How will the European Commission support the implementation of the Plan?
The Action Plan outlines a series of initiatives that the Commission, in partnership with Member States and stakeholders, will implement by the end of 2020. The Plan will be implemented in the context of the Education and Training 2020 (ET2020) process, the EU’s framework for Member State cooperation on education and training.
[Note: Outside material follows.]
Computed values

We ran r²SCAN on Zn14Pt3La2 (space group #166) and found that its ΔHf is -0.48 eV/atom. We ran r²SCAN on BaYb3O4 (space group I4/mmm) and found that its ρ is 9.56 g cm⁻³, its ΔE vs. competing phases is 151 meV per atom and its E_coh is 5.36 eV/atom. When VSrCs2I6 (space group #14) is calculated with PBE, the site magnetic moment (max.) is 2.64 μ_B, the saturation magnetic polarisation Js is 0.00 T and the energy advantage of parallel spin alignment over the best alternative arrangement is -1 meV per magnetic atom. When Mn3MoB4 (space group #6) is calculated with r²SCAN, the mean atomic volume is 9.1 A^3/atom. We ran r²SCAN+U on MnBiF8 (space group #65) and found that its site magnetic moment (max.) is 3.12 μ_B, its saturation magnetic polarisation Js is 0.00 T and its energy advantage of parallel spin alignment over the best alternative arrangement is -28 meV per magnetic atom. When InTl4Pd3Cs2 (space group #166) is calculated with r²SCAN, the magnetic moment is 0.00 μB per atom. We ran r²SCAN on PdRhFe2 (space group #139) and found that its site magnetic moment (max.) is 3.37 μ_B, its saturation magnetic polarisation Js is 1.67 T, its absolute value of the spin polarization at EF is 72 % and its energy advantage of parallel spin alignment over the best alternative arrangement is 21 meV per magnetic atom. We ran HSE06 on MnCsTe2 (space group #119) and found that its magnetic moment is 1.00 μB per atom. When Al3AgTe5 (space group #4) is calculated with r²SCAN, the mean atomic volume is 31.6 A^3/atom. When KRbCsAs7 (space group #1) is calculated with HSE06, the computed energy band gap is 2.34 eV. We ran PBE on SrBrCl (space group #62) and found that its ρ is 3.97 g cm⁻³, its ΔE vs. competing phases is 7 meV per atom and its E_coh is 3.81 eV/atom. We ran HSE06 on Fe2SeS3 (space group #4) and found that its computed minimum direct band gap is 1.92 eV. We ran r²SCAN on Al2CoFe (space group #139) and found that its shear modulus of elasticity is 110.8 GPa and its Young's modulus E is 269 GPa. When calcium manganate (space group #62) is calculated with HSE06, the computed minimum direct band gap is 2.59 eV. In the lab, it shows an optical gap of 1.55 eV (at room temperature, from the onset of optical conductivity). When BaF2 (space group P63mc) is calculated with PBE, the mean atomic volume is 20.1 A^3/atom. Experiment gives BaF2 (Fm-3m) a volume of 19.86 Å³/atom (diffraction). When sulvanite-type copper niobium sulfide is calculated with r²SCAN+rVV10, the ρ is 4.25 g cm⁻³, the ΔE vs. competing phases is -43 meV per atom and the E_coh is 4.62 eV/atom. When SmPd5Si (space group P4/mmm) is calculated with PBE (remark: 4f moments left out), the magnetic moment is 0.00 μB per atom. We ran r²SCAN on Ir6FeMn3 (space group #139) (remark: the magnetic order is undecided) and found that its site magnetic moment (max.) is 3.49 μ_B, its saturation magnetic polarisation Js is 0.27 T, its absolute value of the spin polarization at EF is 13 % and its energy advantage of parallel spin alignment over the best alternative arrangement is -281 meV per magnetic atom. When IrHf (space group #123) is calculated with r²SCAN, the magnetic moment is 0.00 μB per atom. When TiBeN2 (space group #14) is calculated with r²SCANh, the computed energy band gap is 2.65 eV. When Rh4LaSi4 (space group #97) is calculated with r²SCAN, the mean atomic volume is 17.1 A^3/atom. We ran r²SCAN+rVV10 on TlInCl2 (space group P21/m) and found that its mean atomic volume is 28.9 A^3/atom. When InAsO4·H2O (space group #2) is calculated with r²SCAN+rVV10, the mean atomic volume is 10.7 A^3/atom. We ran r²SCAN on Sn3Mn2 (space group #12) and found that its bulk elastic modulus is 54 GPa. When BeCN2 (space group I-4m2) is calculated with r²SCAN, the ΔHf is -0.54 eV/atom. We ran r²SCAN on Lu3SbF12 (space group #156) and found that its computed energy band gap is 5.17 eV. When calcium monophosphide (space group #189) is calculated with r²SCAN, the mean atomic volume is 24.1 A^3/atom. We ran HSE06 on SrAgPoF (space group P4/nmm) and found that its computed energy band gap is 1.36 eV. We ran r²SCAN+U on Fe5O4F4 (space group R3m) and found that its site magnetic moment (max.) is 3.85 μ_B, its saturation magnetic polarisation Js is 0.89 T and its energy advantage of parallel spin alignment over the best alternative arrangement is -110 meV per magnetic atom. We ran HSE06+D3 on TiZn2Se4 (space group #121) and found that its mean atomic volume is 24.2 A^3/atom. We ran r²SCAN on Bi2GaCa3Ba3 (space group #189) and found that its mean atomic volume is 37.9 A^3/atom. When PtBrCl (space group #4) is calculated with HSE06, the computed minimum direct band gap is 2.45 eV.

The Commission will work closely with stakeholders including the ET 2020 Working Group on Digital Skills and Competences.
What are the main priorities of the Plan?
The Action Plan has three key objectives:
- making better use of digital technologies for teaching and learning;
- developing the digital skills needed for living and working in an age of rapid digital change;
- improving education through better data analysis and foresight.
What can be done to attract girls to Information and communications technology (ICT) and STEM subjects?
Studies show that interest in STEM (science, technology, engineering and maths) studies and careers by female students often wanes by the age of 15. Girls would like to see more female role models in STEM and have more practical hands-on experience in STEM subjects. In the Action Plan, the Commission commits to working with industry, NGOs and education systems to ensure that female students have the digital skills and the positive role models and mentors they need to help ensure equal participation in STEM studies and careers.
The Commission will encourage more coding classes for girls to take place in the context of the EU Code Week initiative. It will also work with the Digital Skills and Jobs Coalition and other organisations across Europe to promote activities to encourage girls and women to develop digital skills. The Commission will work with companies and civil society to break down stereotypes and makes sure that girls are better informed about job opportunities in the ICT sector. The Commission will also build on successful initiatives promoted by the European Institute of Innovation and Technology (EIT), for example workshops targeting secondary school students.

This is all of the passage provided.